Now, as to whether the insured was engaged as a passenger in an aeronautic expedition, two very well-reasoned cases are cited, which, to us, are very convincing. In the case of Day v. Equitable Life Assurance Society, 83 Fed. (2d) 147, the language in the policy issued by this same appellant was, “by engaging as a passenger, or otherwise, in submarine or aeronautic expeditions. ’ ’ There, the late Judge McDermott, speaking for the Tenth Circuit Court of Appeals, said: “Even if an ordinary airplane trip is an event fraught with hazard, it does not seem to'follow that it is necessarily an expedition. All expeditions may he hazardous events, but all hazardous events are not expeditions. If a novitiate boarded an unbroken mustang, it would doubtless prove to be a hazardous event, hut would not be accurately spoken of as an expedition. The New York court assumed that passengers never went on expeditions; that in order to reconcile the use by the insurance company of ‘passenger’ and ‘expedition’ in the same clause, some meaning should be given to ‘expedition’ which will reconcile it with the word ‘passenger.’ We doubt the assumption of fact. Wiley Post’s lamented exploratory trip to the remote regions of the north was an expedition in its accepted sense, and Will Rogers was, as we understand, a passenger. Expeditions are sometimes accompanied by those who have no part in planning or executing the exploration, but who go as passengers or guests simply for the adventure. But even if there be a conflict in the *1030ordinary meaning of these two words selected by the insurance company in writing its policy, the rule in this jurisdiction is to resolve the ambiguity against the party selecting the words. Graham v. Business Men’s Assur. Co. of America, (C.C.A. 10) 43 F. (2d) 673; East & West Ins. Co. v. Fidel, (C.C.A. 10) 49 F. (2d) 35; Chase v. Business Men’s Assur. Co. of America, (C.C.A. 10) 51 F. (2d) 34; Aschenbrenner v.
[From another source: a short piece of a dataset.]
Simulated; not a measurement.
{"formula": "Pb2O3", "space_group": "P2_1/c", "property": "core-level shift in X-ray photoemission", "of": {"line": "O 1s", "reference": "IrO₂, in space group 136"}, "method": {"name": "r²SCAN without spin–orbit coupling, with a core electron taken out of one atom in a supercell of 40 atoms, and the valence electrons relaxed (ΔSCF). Our own script subtracts the reference crystal's result", "program": "VASP 6.6.1, with our DFT code and pydefect 0.10.1 for a charged supercell's images", "known_error": "In our tests on 16 lines of oxides with a gap, 11 shifts were 0.4 to 1.5 eV above the measured ones, by 1.1 on average, and the others, which were Ti's and those of the narrow-gap Bi₂O₂Se, were up to 0.8 below them."}, "notes": ["The hole leaves the supercell charged. The screening part includes a correction of +0.37 eV for its periodic images, with the electrons' permittivity of 6.4 to 6.7 that our DFT code gives in r²SCAN.", "Counted from the valence band's top, as the known error's measurements of such crystals are too, a shift tells as much of that top as of the atom's charge. Counted from the Fermi level, as most spectra are, the line would lie higher by up to that top's real distance from the conduction band. The top is r²SCAN's, whose error differs between kinds of state, so a small shift between two crystals with unlike tops may be the functional's.", "The sites of O are numbered as the structure lists them, and a value without a site is the mean over its atoms.", "A positive shift is a higher binding energy than the reference's. The initial-state part is from the level's depth in the ground state, and the screening part is positive where the hole is screened less well than in the reference. Satellites, vibrations and surfaces are left out.", "The level's depth is from the crystal's own cell, and the screening part from two runs of the supercell with the same settings, with the hole and without. There the hole's atom is a species of its own, and the others may have softer PAW files.", "The reference was calculated at its measured structure.", "The remaining notes are on the crystal's structure and ground state.", "The gap in r²SCAN is typically 20 to 30% too narrow, by our tests."], "caution": "The crystal's structure or ground state is in some doubt; see the notes after the results.", "structure": {"cell": {"a": 7.601, "b": 5.673, "c": 7.879, "beta": 113.02}, "sites": [["Pb", "4e", 0.0871, 0.2457, 0.1165], ["Pb", "4e", 0.3876, 0.7423, 0.8499], ["O", "4e", 0.0629, 0.0697, 0.3584], ["O", "4e", 0.1907, 0.5899, 0.551], ["O", "4e", 0.3677, 0.1272, 0.7621]], "relaxed_in": "r²SCAN", "starting_structure": "a calculated one from the Materials Project"}, "values": {"binding_energy_from_the_valence_band_top_eV": 528.02, "binding_energy_shift_eV": -1.98, "initial_state_part_eV": -2.47, "screening_part_eV": 0.49, "binding_energy_from_the_valence_band_top_by_site_eV": {"O1": 528.18, "O2": 527.97, "O3": 527.9}, "binding_energy_shift_by_site_eV": {"O1": -1.82, "O2": -2.03, "O3": -2.1}, "initial_state_part_by_site_eV": {"O1": -2.34, "O2": -2.48, "O3": -2.59}, "screening_part_by_site_eV": {"O1": 0.52, "O2": 0.45, "O3": 0.48}, "counted_from": "the valence band's top", "reference_counted_from": "the Fermi level"}, "ground_state": {"method": "r²SCAN", "program": "our DFT code", "energy_above_hull_meV_per_atom": 9, "magnetic_order": "none"}, "notes_on_the_results": {"notes": ["The remaining notes are on the crystal's structure and ground state.", "Learned potentials relaxed some other structures of this formula and put them higher, and DFT didn't calculate them, so one may still be lower."]}, "run_times": {"this_property": ["Our DFT code, r²SCAN DFPT permittivity and Born charges with their ground state (20 atoms, 60 k-points, further k-points of its own for the field's response): 40 s on 16 vCPUs (AMD EPYC).", "pydefect, image-charge correction: 2 s on 4 vCPUs (AMD EPYC).", "Its runs, timed or not, include those on its reference."]}}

U. S. F. & G. Co., 292 U. S. 80, 54 S. Ct. 590, 593, 78 L. Ed. 1137. Although entertaining the highest respect for the Court of Appeals of New York, we do not agree that there is a necessary ambiguity or conflict in a clause embracing passengers on expeditions; but if there were, the rule in this jurisdiction would be to resolve that conflict against the insurer rather than to extend the meaning of ‘expedition’ to reconcile it with the word ‘passenger.’

“In the Aschenbremier case, supra, the Supreme Court adhered to the established and wholesome rule that in construing contracts words ‘will be given the meaning that common speech imports.’ We do not believe any one, in common speech, would ever refer to an ordinary short trip in a plane as an ‘expedition.’ In any event reasonable men might differ on the point; and if so, then the ambiguous phrase should be resolved in favor of the customer' who purchased the policy and not in favor of the company which drafted it.”
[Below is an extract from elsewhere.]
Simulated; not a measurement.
{"formula": "La2B8O15", "space_group": "P2/c", "property": "orbital make-up of the electronic states", "method": {"name": "r²SCAN, with Löwdin's projections of the states", "program": "our DFT code", "known_error": "In our tests on 61 crystals, our DFT code and VASP agreed within 0.05 eV on a centre and 1 point on a share nine times in ten, but another choice of orbitals often changes a share by 10 to 60% of itself, and typically moves a centre by 0.1 eV, or by 0.3 for an early metal's d and 0.7 for a metal's p."}, "notes": ["Our DFT code projects the states on free atoms' orbitals, made orthogonal by Löwdin's method, and our own script averages over energy, so counts and shares are approximate.", "A shell's centre is the mean energy of the middle 80% of its filled states, over all its element's atoms, and its marks are the means around their 10% and 90% points. Its count includes its share of the bonds, so a formally empty shell has one too.", "What a shell has below the lowest energy that is counted, as in the 2s bands of N, O and F, is left out, so its count can be short.", "Energies are from the valence-band top, and states are counted down to −12 eV. A shell may have gaps between its marks, so its centre is a mean and needn't be a level. Weight in a distant band can pull a mark far out, and the centre too.", "The shares of the highest filled and the lowest empty state are means over any states that are degenerate with them. Those within 0.3 eV can differ, since a flatter band nearby can outweigh that state.", "The rest of the states lies in shells that aren't named, such as most elements' outer s, or in no orbital, as between the atoms. Most metals' empty p shells aren't projected on, so their neighbours' counts and shares take in part of that weight.", "The d shell of La is wide enough to take in part of the neighbours' states, so its weight in the filled states can be too high.", "The f shell of La is empty in the free atom, so its count is mixed in from other states, and its weight in the filled states depends much on the projection.", "r²SCAN puts the empty f levels of La too low, so their share of the lowest empty states can be too high.", "The remaining notes are on the crystal's structure and ground state.", "The gap in r²SCAN is typically 20 to 30% too narrow, by our tests."], "structure": {"cell": {"a": 9.203, "b": 4.221, "c": 12.517, "beta": 116.62}, "sites": [["La", "4g", 0.1444, 0.2339, 0.4475], ["B", "4g", 0.1072, 0.2862, 0.7043], ["B", "4g", 0.2838, 0.2305, 0.2345], ["B", "4g", 0.4048, 0.2823, 0.8733], ["B", "4g", 0.4157, 0.2081, 0.087], ["O", "2e", 0, 0.8467, 0.25], ["O", "4g", 0.0295, 0.2412, 0.5792], ["O", "4g", 0.1418, 0.3788, 0.2355], ["O", "4g", 0.2755, 0.1185, 0.7644], ["O", "4g", 0.2889, 0.2734, 0.123], ["O", "4g", 0.3407, 0.3085, 0.9607], ["O", "4g", 0.4266, 0.3777, 0.3388], ["O", "4g", 0.4454, 0.1277, 0.5916]], "relaxed_in": "r²SCAN", "starting_structure": "a calculated one from the Materials Project"}, "values": {"filled_shells": {"La 5d": {"electrons_per_atom": 1.0, "centre_eV": -2.82, "lower_mark_eV": -5.8, "upper_mark_eV": -0.9}, "La 4f": {"electrons_per_atom": 0.2, "centre_eV": -1.79, "lower_mark_eV": -4.8, "upper_mark_eV": -0.4}, "B 2p": {"electrons_per_atom": 1.1, "centre_eV": -6.06, "lower_mark_eV": -8.4, "upper_mark_eV": -3.1}, "O 2p": {"electrons_per_atom": 4.9, "centre_eV": -3.51, "lower_mark_eV": -8.1, "upper_mark_eV": -0.8}}, "shares_within_0.3_eV_of_the_valence_band_top_percent": {"O 2p": 92, "La 5d": 3, "La 4f": 2, "the rest": 3}, "shares_within_0.3_eV_of_the_conduction_band_bottom_percent": {"La 4f": 97, "La 5d": 2, "O 2p": 1}, "shares_of_the_highest_filled_state_percent": {"O 2p": 92, "La 5d": 3, "La 4f": 1, "the rest": 3}, "shares_of_the_lowest_empty_state_percent": {"La 4f": 91, "La 5d": 7, "O 2p": 1, "B 2p": 1, "the rest": 1}}, "ground_state": {"method": "r²SCAN", "program": "our DFT code", "energy_above_hull_meV_per_atom": 10, "magnetic_order": "none"}, "run_times": {"this_property": ["Our DFT code, r²SCAN single point with density of states (50 atoms, 54 k-points, 455-point k-mesh for the density of states): 93 s on 16 vCPUs (AMD EPYC)."]}}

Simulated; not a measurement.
{"formula": "Hf5Ga2C3", "space_group": "R-3m", "property": "phonon spectrum", "method": {"name": "harmonic phonons by finite displacements in r²SCAN", "program": "The DFT code for the forces and phonopy 4.13 for the interpolation, with our own scripts for the force constants and sums", "known_error": "In our tests on crystals that r²SCAN makes metals without moments, the entropy at 298 K was typically 2% from the measured one and at worst 13% too low (13 crystals), the highest optical frequency at Γ, without any longitudinal shift, typically 4% and at worst 14% (14), and the zone's boundary wasn't tested."}, "notes": ["The force constants are from frozen waves at 8 distinct wavevectors, on a superlattice that is at least 13 Å across.", "The electrons are smeared by 0.15 eV, which weakens any anomaly that comes from the Fermi surface.", "The sums over the modes are given whether or not the crystal survives to each temperature, and leave out anharmonicity, thermal expansion and the electrons' part.", "The k-points can move a metal's low modes far: in our tests a denser mesh raised one by half in one metal, and made a large imaginary one real in another.", "An instability that the Fermi surface causes between the calculated wavevectors could be missed, as could a weak one to a uniform strain.", "The Debye temperature is that of a Debye spectrum with the same mean frequency, and can lie far from the usual one, which rests on the sound waves.", "The dispersion's lines are in the reciprocal axes of the conventional cell, and run from Γ up to the wave that doubles the primitive cell. A point with * is interpolated, which is least sure for the lowest branches, and can make a real mode imaginary.", "Wavevectors q are in the reciprocal axes of the conventional cell.", "The values leave out spin–orbit coupling."], "values": {"has_imaginary_modes": false, "highest_frequency_cm-1": 665, "optical_frequencies_at_gamma_cm-1": [49, 49, 75, 82, 82, 108, 108, 109, 109, 125, 133, 133, 142, 142, 172, 189, 227, 228, 493, 540, 572, 572, 585, 585, 587, 587, 623], "frequencies_at_zone_boundary_cm-1": {"q = (0, 0, 3/2)": [29, 29, 33, 33, 45, 51, 89, 89, 101, 101, 113, 113, 133, 133, 134, 142, 142, 164, 200, 215, 235, 497, 539, 572, 572, 585, 585, 588, 588, 622], "q = (0, 1/2, 1)": [57, 58, 76, 79, 134, 135, 136, 141, 142, 144, 145, 149, 154, 154, 171, 171, 186, 187, 200, 219, 221, 533, 539, 556, 587, 594, 606, 623, 626, 665], "q = (1/2, 0, 1/2)": [58, 58, 76, 79, 134, 134, 138, 139, 140, 145, 147, 148, 154, 155, 171, 176, 179, 186, 207, 213, 224, 534, 538, 557, 587, 594, 606, 623, 626, 665]}, "dispersion_cm-1": {"(ζ, 0, 0)": {"ζ = 0": [0, 0, 0, 49, 49, 75, 82, 82, 108, 108, 109, 109, 125, 133, 133, 142, 142, 172, 189, 227, 228, 493, 540, 572, 572, 585, 585, 587, 587, 623], "ζ = 3/4": [66, 80, 80, 87, 103, 106, 109, 117, 123, 124, 128, 140, 146, 150, 151, 156, 171, 176, 198, 216, 221, 524, 545, 576, 578, 590, 595, 597, 599, 621], "ζ = 3/2": [57, 58, 76, 79, 134, 135, 136, 141, 142, 144, 145, 149, 154, 154, 171, 171, 186, 187, 200, 219, 221, 533, 539, 556, 587, 594, 606, 623, 626, 665]}, "(ζ, ζ, 0)": {"ζ = 0": [0, 0, 0, 49, 49, 75, 82, 82, 108, 108, 109, 109, 125, 133, 133, 142, 142, 172, 189, 227, 228, 493, 540, 572, 572, 585, 585, 587, 587, 623], "ζ = 1/3*": [75, 75, 83, 85, 139, 142, 145, 148, 150, 151, 159, 162, 162, 165, 167, 183, 187, 192, 192, 210, 211, 536, 549, 550, 609, 624, 624, 627, 627, 640], "ζ = 1/2": [57, 58, 76, 79, 134, 135, 136, 141, 142, 144, 145, 149, 154, 154, 171, 171, 186, 187, 200, 219, 221, 533, 539, 556, 587, 594, 606, 623, 626, 665]}, "(0, 0, ζ)": {"ζ = 0": [0, 0, 0, 49, 49, 75, 82, 82, 108, 108, 109, 109, 125, 133, 133, 142, 142, 172, 189, 227, 228, 493, 540, 572, 572, 585, 585, 587, 587, 623], "ζ = 3/4*": [16, 16, 25, 43, 43, 67, 85, 85, 104, 104, 112, 112, 130, 133, 133, 142, 142, 168, 194, 220, 233, 495, 540, 572, 572, 585, 585, 588, 588, 623], "ζ = 3/2": [29, 29, 33, 33, 45, 51, 89, 89, 101, 101, 113, 113, 133, 133, 134, 142, 142, 164, 200, 215, 235, 497, 539, 572, 572, 585, 585, 588, 588, 622]}}, "density_of_states": {"bin_width_cm-1": 40, "percent_of_modes": [0, 8, 12, 27, 15, 7, 0, 0, 0, 0, 0, 0, 1, 8, 9, 11, 2]}, "mean_frequency_cm-1": 275, "mean_frequency_by_element_cm-1": {"Hf": 150, "Ga": 127, "C": 581}, "debye_temperature_of_the_mean_frequency_K": 527, "widest_gap_cm-1": 258, "branch_groups": [{"branches": 21, "range_cm-1": [0, 235], "kinetic_energy_percent": {"Hf": 71, "Ga": 29}}, {"branches": 9, "range_cm-1": [493, 665], "kinetic_energy_percent": {"C": 99}}], "zero_point_energy_meV_per_atom": 51.1, "vibrational_free_energy_meV_per_atom": {"50 K": 51, "100 K": 48, "200 K": 33, "298 K": 8, "600 K": -104, "1000 K": -310}, "vibrational_entropy_J_per_K_mol_atoms": {"50 K": 2.6, "100 K": 9.1, "200 K": 19.7, "298 K": 27.4, "600 K": 43.1, "1000 K": 55.4}, "isochoric_heat_capacity_J_per_K_mol_atoms": {"50 K": 5.9, "100 K": 12.5, "200 K": 18.0, "298 K": 20.7, "600 K": 23.6, "1000 K": 24.4}, "isochoric_specific_heat_at_298_K_J_per_g_K": 0.194, "mean_on_site_force_constant_N_per_m": {"Hf": 265, "Ga": 80, "C": 242}, "rms_displacement_along_one_axis_at_298_K_Å": {"Hf": 0.052, "Ga": 0.106, "C": 0.061}, "rms_displacement_along_one_axis_at_0_K_Å": {"Hf": 0.027, "Ga": 0.048, "C": 0.051}, "rms_displacement_by_axis_at_298_K_Å": {"Hf": {"c": 0.054, "perpendicular to c": 0.051}, "Ga": {"c": 0.059, "perpendicular to c": 0.122}, "C": {"c": 0.066, "perpendicular to c": 0.059}}}, "structure": {"cell": {"a": 3.287, "c": 49.672}, "sites": [["Hf", "3a", 0, 0, 0], ["Hf", "6c", 0, 0, 0.1918], ["Hf", "6c", 0, 0, 0.2819], ["Ga", "6c", 0, 0, 0.0967], ["C", "3b", 0, 0, 0.5], ["C", "6c", 0, 0, 0.3613]], "relaxed_in": "r²SCAN", "starting_structure": "a calculated one, made by putting other elements into a structure from the Materials Project or the Crystallography Open Database and relaxing it with the learned potential PET-OMat"}, "ground_state": {"method": "r²SCAN", "program": "dft", "energy_above_hull_meV_per_atom": 9, "magnetic_order": "none"}, "notes_on_the_results": {"notes": ["The zone's boundary is listed only where a wave doubles the cell. The softest mode there has 89% of its kinetic energy on Hf, and moves the atoms mostly perpendicular to c."]}, "run_times": {"this_property": ["r²SCAN single point (10 atoms, 800 k-points): 51 s on 4 vCPUs (Intel Xeon).", "r²SCAN single point, 75 runs: from 30 s (10 atoms, 800 k-points) to 9.6 min (40 atoms, 200 k-points) on 16 vCPUs, summing to 3.9 h.", "phonopy, phonon spectrum and thermal properties from given force constants (10 atoms): 3 s on 4 vCPUs (Intel Xeon).", "phonopy, phonon density of states from given force constants (10 atoms): 2 s on 4 vCPUs (Intel Xeon).", "phonopy, phonon dispersion from given force constants (10 atoms): 2 s on 4 vCPUs (Intel Xeon).", "Together these used 62 vCPU-hours."]}}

The other case is one involving1 this same appellant and is Provident Trust Company of Philadelphia v. Equitable Life Assurance Society, 316 Pa. 121, 172 Atl. 701. The language under consideration was identical with that in the Day case, supra. The court said: “There is no difficulty in understanding many forms of activity'that would be included in the words-‘engaging * * * in submarine or aeronautic expeditions’; but traveling as a passenger would not, at first sight, seem to be such an engagement, and, where the question has arisen, it has been decided that an airplane passenger is not considered to be so ‘ engaged. ’ Benefit Ass’n Ry. Employees v. Hayden, 175 Ark. 565, 299 S. W. 995, 57 A. L. R. 622; Peters v. Prudential Ins. Co., 133 Misc. 780, 233 N. Y. S. 500; Masonic Accident Ins. Co. v. Jackson, 200 Ind. 472, *1031164 N. E. 628, 61 A. L. R. 840; Gits v. New York Life Ins. Co., (C.C.A.) 32 F. (2d) 7; Price v. Prudential Ins. Co., 98 Fla. 1044, 124 So. 817; Flanders v. Benefit Ass’n, 226 Mo. App. 143, 42 S. W. (2d) 973.

“Appellant agrees that the phrases ‘engaged in aviation’ and ‘engaged in aeronautics,’ and .similar expressions, have ’been held not to include one who was a passenger; but the brief suggests that: The words ‘as a passenger’ were inserted (in the policy) therefore to remove this doubt; but by adding the words ‘or otherwise,’ the expression became equivalent to ‘anybody or everybody. ’ It may first be asked, if the purpose was to except passengers, why a clause simply except accident while a passenger in an aeroplane was not inserted? The difficulty is not so much with the words ‘passenger or otherwise’ as with the equivocal context ‘engaging * * * in submarine or aeronautic expeditions.’ The insured, when killed, was no more engaged in an expedition, in the common or normal sense of the word, than if he had been a passenger on a train or bus. A passenger engaged in an aeronautic expedition would seem to be one having some part in the conduct and operation of the expedition. On the other hand, if ‘engaging as a passenger’ was intended merely to describe persons who would be regarded as- passengers within the ordinary meaning of that word, without having any part in the conduct of the aeronautic expedition, the phrase was not well chosen. Certainly, as the word is generally defined, a passenger takes no part in the operation of the vehicle in which he is carried. So far as appears, the parties used the words in their commonly understood sense and so- intended them to measure their obligation.”

Appellant cites and relies upon Goldsmith v. New York Life Insurance Co., 69 Fed. (2d) 273; Mayer v. New York Life Insurance Company, 74 Fed. (2d) 118, 99 A. L. R. 155; and Cristen v. New York Life Insurance Company, 19 Fed. Sup. 440. In all of these cases, the language was, “engaging as a passenger or otherwise in aeronautic expeditions.” The first two cases were from the Eighth and Sixth 'Circuit Courts of Appeals, respec-*1032lively, while the last case is from a district court of Illinois. It must be conceded that these cases support appellant’s theory, but we think they are out of line with the better reasoned cases herein cited.

The result of our views is that the insured was engaged neither as a passenger or otherwise in an aeronautic expedition, nor in an aeronautic operation, and that the judgment of the circuit court is correct, and must be affirmed. It is so ordered.